PROMPT:
From the first line of the entries below to the line with "Task: estimate the DFT-PBE result for CuZnS2", give each line again exactly.

DATA FOR ANALYSIS:
Simulation summary

Task: estimate the PET-OMat-S (machine-learned potential) result for ordered Cd0.875Hg0.125Se in P3m1, trigonal.
Answer: lowest zone-center optical phonon frequency (negative if imaginary) 16.33 cm^-1

Task: estimate the DFT-PBE result for CuZnS2 in P-4m2 (-1% biaxial strain in the (110) plane).
Answer: lattice parameter along the a axis 3.743 Å, c 5.388 Å, ρ 4.249 g/cm³, average nearest-neighbor distance 2.293 Å, shortest bond length from Cu to its first coordination sphere 2.279 Å and maximum first-shell bond length around copper 2.279 Å

Q: What does PET-OMat-S (machine-learned potential) give for TiWO5 in Pmn2_1, orthorhombic (remark: without LO-TO splitting)?
A: The maximum zone-center phonon frequency (no LO-TO splitting) is 944 cm^-1.

Q: What does DFT (LDA) give for TiNbCo4 in F-43m (+3.6% biaxial strain in the (111) plane)?
A: The density of states N(E) averaged over approximately EF ± 0.2 eV is 1.672 states/eV per atom and the maximum local spin moment is 0.008 μ_B.

Task: estimate the DFT (r2SCAN) result for GaAlBN3 in P3m1, trigonal (under 9 GPa).
Answer: cell volume per atom 8.9 Å³/atom

Task: estimate the MACE-MPA-0 (machine-learned potential) result for IrO2 in Pa-3.
Answer: E_f -0.85 eV/atom
When IrO2 (tetragonal, P42/mnm) is measured, the formation enthalpy is -242 kJ/mol.

Task: estimate the rev-vdW-DF2 result for hafnium disilicide (HfSi2) in Fm-3m, cubic.
Answer: density of states N(E) averaged over approximately EF ± 0.2 eV 0.766 states/eV per atom, average band velocity magnitude at EF 4.316 10⁵ m/s and energy relative to the Cmcm phase 816.7 meV/atom

Q: What does revPBE give for rock salt titanium nitride (biaxially strained by -3% in the (001) plane)?
A: The density of states N(E) averaged over approximately EF ± 0.2 eV is 0.407 states/eV per atom, the average band velocity magnitude at EF is 7.196 10⁵ m/s, the strain energy per atom is 38.04 meV/atom and the direction-averaged in-plane stress σip (positive for tension) is -22.35 GPa.

Task: estimate the hybrid DFT (HSE06) result for a sheet of Ta2NiS5.
Answer: electron affinity (EA) 5.45 eV

Task: estimate the rev-vdW-DF2 result for InSbTe3 in R3m, rhombohedral (remark: doubtful: it includes the strain energy of another functional's geometry).
Answer: E_f -0.17 eV/atom

Task: estimate the DFT-PBE result for CdC6 in P6/mmm (at 1.5 GPa).
Answer: cell volume per atom 15.4 Å³/atom

Task: estimate the SevenNet-0 (machine-learned potential) result for ScPb2NbO6 in Pmm2, orthorhombic (+3% shear deformation between [010] and [001]) (remark: doubtful: the cells may differ in a second way, such as a distortion that only some of them made, so their differences needn't come from the stated change).
Answer: strain energy per atom 1.578 meV/atom and tangential stress 1.176 GPa

Task: estimate the GW (G0W0 from PBE) result for ordered Ga0.5Al0.5BN2 in Amm2, orthorhombic (uniaxial [100] strain of +1%).
Answer: calculated electronic band gap 4.50 eV

Task: estimate the DFT-PBE result for Zr2TiN3 in C2/m, monoclinic.
Answer: E_f -1.71 eV/atom

Q: What does DFT (LDA) give for ordered Ge0.9Si0.1 in I-4m2, tetragonal?
A: The cell volume per atom is 21.9 Å³/atom.

Task: estimate the DFT-PBEsol result for Li5SbO5 in C2/m.
Answer: E_f -1.92 eV/atom

Q: What does DFT-PBEsol give for Y2Sc2InN5 in I4mm, tetragonal (biaxially strained by -2% in the (001) plane)?
A: The strain energy per atom is 11.25 meV/atom and the direction-averaged in-plane stress σip (positive for tension) is -6.983 GPa.

Task: estimate the DFT-PBE result for ordered MgS0.5Se0.5 in R3m, rhombohedral.
Answer: ρ 2.660 g/cm³, average nearest-neighbor distance 2.505 Å, lattice parameter along the a axis 4.128 Å, c 40.52 Å and mean bond length between the Mg site and its 4 nearest neighbours 2.530 Å

Task: estimate the DFT (r2SCAN) result for YScInN3 in P3m1, trigonal.
Answer: E_f -1.33 eV/atom

Task: estimate the PET-OMat-S (machine-learned potential) result for Heusler TiFe2Sn (under biaxial strain of -2.4% in the (001) plane, other dimensions fixed).
Answer: lowest zone-center optical phonon frequency (negative if imaginary) 233.8 cm^-1

Task: estimate the DFT-PBEsol result for ordered Zr0.5Ti0.5O2 in C2/m, monoclinic (biaxially strained by -1% in the (001) plane) (remark: doubtful).
Answer: reciprocal of the direction-averaged inverse hole effective mass 2.015 mₑ

Q: What does SevenNet-0 (machine-learned potential) give for Li4Co3OF8 in Cm, monoclinic (biaxially strained by -1% in the (100) plane)?
A: The strain energy per atom is 0.703 meV/atom and the direction-averaged in-plane stress σip (positive for tension) is -1.151 GPa.

Task: estimate the PET-OMat-S (machine-learned potential) result for RhCuAl in P3m1.
Answer: E_f -0.29 eV/atom

Q: What does modified Tersoff (force field) give for 4H-silicon (biaxially strained by +1% in the (11-20) plane)?
A: The cell volume per atom is 20.3 Å³/atom.
Experiment gives unstrained Si (Fd-3m) a volume of 20.02 Å³/atom (298 K, diffraction).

ANSWER TO THIS PROBLEM:
Simulation summary

Task: estimate the PET-OMat-S (machine-learned potential) result for ordered Cd0.875Hg0.125Se in P3m1, trigonal.
Answer: lowest zone-center optical phonon frequency (negative if imaginary) 16.33 cm^-1

Task: estimate the DFT-PBE result for CuZnS2 in P-4m2 (-1% biaxial strain in the (110) plane).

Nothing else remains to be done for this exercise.